Now, there’s some stuff that needs to stick around, for example, God Rest Ye Merry Gentlemen, which may strike some readers as an odd choice, given my atheist leanings, but it is a beautiful tune (and is thus responsible for my capitalizing the ‘G’ in god, which I generally refuse to do). Plus, it hasn’t been done to death – the version in Mr. Bean’s Christmas special shows how well it still works. The animated Robbie the Reindeer specials are hilarious and should be classics – and shall be designated so once my regime takes office. Also, there was one on a week ago about Santa’s elves who were responsible for securing the scene before Santa’s arrival, that was a hilarious pastiche of Christmas cheer and Mission: Impossible-style antics. If anyone remembers the name of this, I’d appreciate it.

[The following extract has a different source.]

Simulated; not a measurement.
{"formula": "V3Zn2N", "space_group": "P4_132", "property": "relaxed structure and formation energy", "method": {"name": "r²SCAN", "program": "dft", "known_error": "On alloys and other crystals with few anions or none in our tests, it missed measured formation enthalpies by 0.05 eV per atom and volumes by 1.5% on average. Its competing phases and elements may have used one too. Put on one zero, their energies agreed within 0.13 meV per atom in nine of ten, but about one magnetic run in fifty ended in another state."}, "notes": ["A learned potential took the relaxation's first steps, and DFT finished it. No distortion of lower symmetry was looked for, except any that an order of spins or orbitals brings, so the crystal may be unstable against one.", "The hull is built from a list of measured and predicted phases of these elements, in the same method. Most of those were relaxed by a learned potential and then loosely by DFT, which in a few left the potential's cell as it was.", "In our tests the cohesive energies of 22 transition metals missed by 0.4 eV per atom on average, and a compound carries its elements' errors in proportion.", "The formation energy is relative to bcc V, hcp Zn and N₂ molecules.", "Our list of phases has no other structure of this formula, so none was compared."], "caution": "Some of these results are doubtful; see the notes after them.", "structure": {"cell": {"a": 6.521}, "sites": [["V", "12d", 0.125, 0.2122, 0.4622], ["Zn", "8c", 0.0731, 0.0731, 0.0731], ["N", "4a", 0.375, 0.375, 0.375]], "relaxed_in": "r²SCAN", "before_relaxation": {"source": "a calculated one from the Materials Project", "space_group": "P4_132", "cell": {"a": 6.578}, "sites": [["V", "12d", 0.125, 0.2129, 0.4629], ["Zn", "8c", 0.0726, 0.0726, 0.0726], ["N", "4a", 0.375, 0.375, 0.375]]}}, "values": {"formation_energy_eV_per_atom": -0.646, "energy_above_hull_meV_per_atom": 0, "cohesive_energy_eV_per_atom": 4.27, "band_gap_eV": 0.0, "states_at_fermi_level_per_eV_per_atom": 0.27, "unenhanced_sommerfeld_coefficient_mJ_per_K2_per_mol_of_atoms": 0.64, "density_g_per_cm3": 7.13, "volume_Å3_per_atom": 11.55, "magnetic_order": "none", "dimensions_of_bonding": 3, "is_polar": false, "nearest_neighbours_Å": {"V–N": 2.03, "Zn–Zn": 2.4}, "neighbours": {"V": "2 N at 2.03 Å (160° apart), 6 V (2 at 2.60 and 4 at 2.80 Å) and 6 Zn (2 at 2.69, 2 at 2.72 and 2 at 2.80 Å)", "Zn": "3 Zn at 2.40 Å and 9 V (3 at 2.69, 3 at 2.72 and 3 at 2.80 Å)", "N": "6 V at 2.03 Å"}, "lowest_mixture_of_other_formulas": [{"formula": "V2N", "space_group": "P-31m", "share_of_atoms": 0.5, "formation_energy_eV_per_atom": -1.094, "structure_is_from": "the Materials Project"}, {"formula": "VZn2", "space_group": "I4/mmm", "share_of_atoms": 0.5, "formation_energy_eV_per_atom": -0.12, "structure_is_from": "Alexandria"}], "energy_above_that_mixture_meV_per_atom": -40}, "notes_on_the_results": {"notes": ["The states at the Fermi level are averaged over about 0.1 eV. Its bands overlap so little that this average may be what gives it most of them, so they and the Sommerfeld coefficient are only rough.", "The relaxed crystal is itself among the listed phases, one from the Materials Project, and the Materials Project or the COD lists a sample in its space group.", "No lower state came from starting with parallel or opposed spins.", "It has no gap, as the valence and conduction bands overlap, by at least 0.14 eV."]}, "run_times": {"relaxation_and_ground_state": ["The learned potential PET-OMat, first guess at the structure, which DFT may not use (24 atoms): 10 s on 4 vCPUs (AMD EPYC).", "r²SCAN single point, 4 runs (24 atoms): from 14 s (128 k-points, light settings) to 31 s (128 k-points, spin-polarised, light settings) on 4 vCPUs (AMD EPYC), summing to 91 s.", "r²SCAN single point, 7 runs: from 13 s (24 atoms, 500 k-points) to 44 s (48 atoms, 64 k-points, spin-polarised, light settings) on 16 vCPUs (AMD EPYC), summing to 3.4 min.", "r²SCAN relaxation (24 atoms, 128 k-points, 4 steps): 11 s on 16 vCPUs (AMD EPYC).", "r²SCAN single point with band energies, 3 runs (24 atoms, 256 k-points): from 15 s (bands at 19 k-points) to 29 s (bands at 121 k-points) on 16 vCPUs (AMD EPYC), summing to 61 s.", "Together these used 80 vCPU-minutes."]}}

Anyway, this is a partial list at best, and I invite everyone to vent their anger and put in two cents’ worth of cheer or venom, whatever works for you.
Oh, and what do I want for xmas? The opportunity to write for publication. A column, a commentary, whatever – I’d just appreciate the opportunity. I’m hoping one or more of our readers could help me out with that. Pointers, names, or just a straight up chance to establish myself, that’s all I need. Blatant plug complete, thank you for your patience.
Happy Holidays to my esteemed colleagues, and particularly to our readers, without whom we would just be talking to ourselves.